UPDATE 1-Transocean adjusted profit rises on improved rig demand
Aug 7 (Reuters) - Transocean Ltd, owner of the world's largest offshore drilling fleet, on Wednesday reported an increase in adjusted quarterly profit as rates paid for its rigs rose along with demand for them, and the company kept costs contained.
Transocean, which has a new chairman after shareholders voted the previous one out, is pushing through a $300 million annual cost-cutting program this year and next to improve profitability.
The company's operating and maintenance costs fell below $1.4 billion in the second quarter from $1.6 billion last year, as it shrunk the size of its drilling fleet to 81 rigs over the past year through sales.

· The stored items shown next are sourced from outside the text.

Relaxed structures from a DFT study of the reaction N-H* + SiPh(OMe)3 → N-SiPh(OMe)2* + MeOH (first ligand exchange) on β-Si3N4(0001) with 6.0 NH2 and 6.0 NH per nm²

They can include metastable forms and reference structures, such as a clean host or a free molecule. Learned potentials proposed many of the starting structures, and made any amorphous part.

A slab (C9H59N69O3Si46), relaxed in r2SCAN+rVV10 with the first 60 atoms held:
186
Lattice="13.1581 0 0 -6.5791 11.3953 0 0 0 27.5" pbc="T T F"
H 10.907 0.976 6
H 6.859 1.361 6
H 1.971 1.461 6
H 4.328 4.775 6
H 0.28 5.159 6
H 8.55 5.26 6
H -2.251 8.573 6
H 6.859 8.958 6
H 1.971 9.058 6
H 4.546 1.866 6.36
H -0.657 2.727 6.36
H 9.269 3.005 6.359
H -2.033 5.664 6.36
H 5.922 6.525 6.36
H 2.689 6.803 6.359
H 4.546 9.463 6.36
H -0.657 10.323 6.36
H -3.89 10.602 6.359
N 8.772 0 7.197
Si 10.487 0.212 7.197
Si 7.731 1.379 7.197
Si 1.52 2.207 7.197
N -0.203 2.392 7.197
N 4.609 2.426 7.197
N 8.752 2.779 7.197
N 2.193 3.798 7.197
Si 3.908 4.011 7.197
Si 1.152 5.177 7.197
Si 8.099 6.006 7.197
N -1.97 6.225 7.197
N 6.376 6.191 7.197
N 2.173 6.577 7.197
N -4.386 7.597 7.197
Si -2.672 7.809 7.197
Si 7.731 8.975 7.197
Si 1.52 9.804 7.197
N -0.203 9.989 7.197
N 4.609 10.023 7.197
N -4.406 10.375 7.197
N 4.386 0 8.649
N 10.985 1.02 8.649
N 1.97 1.372 8.649
N 6.783 1.406 8.649
Si 5.059 1.591 8.649
Si -1.152 2.42 8.649
Si 9.251 3.586 8.649
N -2.193 3.799 8.649
N 4.406 4.818 8.649
N 0.203 5.205 8.649
N 8.549 5.171 8.649
Si -1.52 5.389 8.649
Si 5.427 6.218 8.649
Si 2.672 7.384 8.649
N 4.386 7.597 8.649
N -2.173 8.617 8.649
N 1.97 8.969 8.649
N 6.782 9.003 8.649
Si 5.059 9.188 8.649
Si -1.152 10.017 8.649
Si -3.908 11.183 8.649
N 8.774 0.002 10.128
Si 10.494 0.201 10.101
Si 7.739 1.391 10.101
Si 1.507 2.208 10.101
N -0.218 2.392 10.093
N 4.619 2.414 10.093
N 8.76 2.793 10.095
N 2.194 3.798 10.127
Si 3.915 3.999 10.105
Si 1.159 5.186 10.102
Si 8.082 6.007 10.102
N -1.962 6.211 10.095
N 6.357 6.191 10.098
N 2.181 6.591 10.098
N 8.771 7.597 10.13
Si -2.666 7.796 10.1
Si 7.738 8.987 10.101
Si 1.507 9.808 10.1
N -0.217 9.988 10.093
N 4.618 10.009 10.096
N -4.399 10.389 10.095
N 10.99 1.005 11.555
N 1.953 1.377 11.555
N 6.797 1.416 11.554
Si 5.077 1.585 11.552
Si -1.161 2.41 11.555
Si 9.247 3.603 11.557
N -2.193 3.799 11.65
N 4.408 4.799 11.562
N 0.217 5.211 11.554
N 8.53 5.176 11.556
Si -1.501 5.386 11.557
Si 5.411 6.202 11.562
Si 2.663 7.404 11.556
N -2.17 8.6 11.552
N 1.959 8.982 11.554
N 6.795 9.017 11.558
Si 5.075 9.185 11.557
Si -1.164 10.004 11.552
Si -3.911 11.2 11.556
N -2.192 11.394 11.644
N 4.383 7.597 11.662
N -0.157 2.415 12.937
N 4.571 2.451 12.928
N 8.748 2.73 12.939
N 6.425 6.227 12.942
N -2.009 6.255 12.937
N 2.138 6.541 12.937
N -0.157 10.014 12.934
N 4.566 10.055 12.94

Average daily revenue for its fleet was nearly $383,000 in the quarter, up from $371,000 a year ago, reflecting a sector-wide rush to secure offshore drilling equipment. Last month, rivals Ensco and Noble Corp both posted higher-than-expected profits, driven by higher rates.
Transocean said second-quarter net income was $307 million, or 84 cents per share, compared with a loss of $304 million, or 86 cents per share, a year ago - when it took a $750 million charge related to its liability for the Macondo spill in the Gulf of Mexico in 2010.
Excluding one-time items, Transocean earned $1.08 per share in the latest quarter, in line with the average of analysts' estimates on Thomson Reuters I/B/E/S, and up from an adjusted profit of 72 cents per share a year before. Revenue in the quarter rose 3 percent to about $2.4 billion.
Switzerland-based Transocean will discuss the quarter in more detail on a conference call with analysts on Thursday.
In May, after a challenge by activist investor Carl Icahn, Transocean's chairman, Michael Talbert, stepped down after being voted out. He was replaced by long-serving board member Ian Strachan.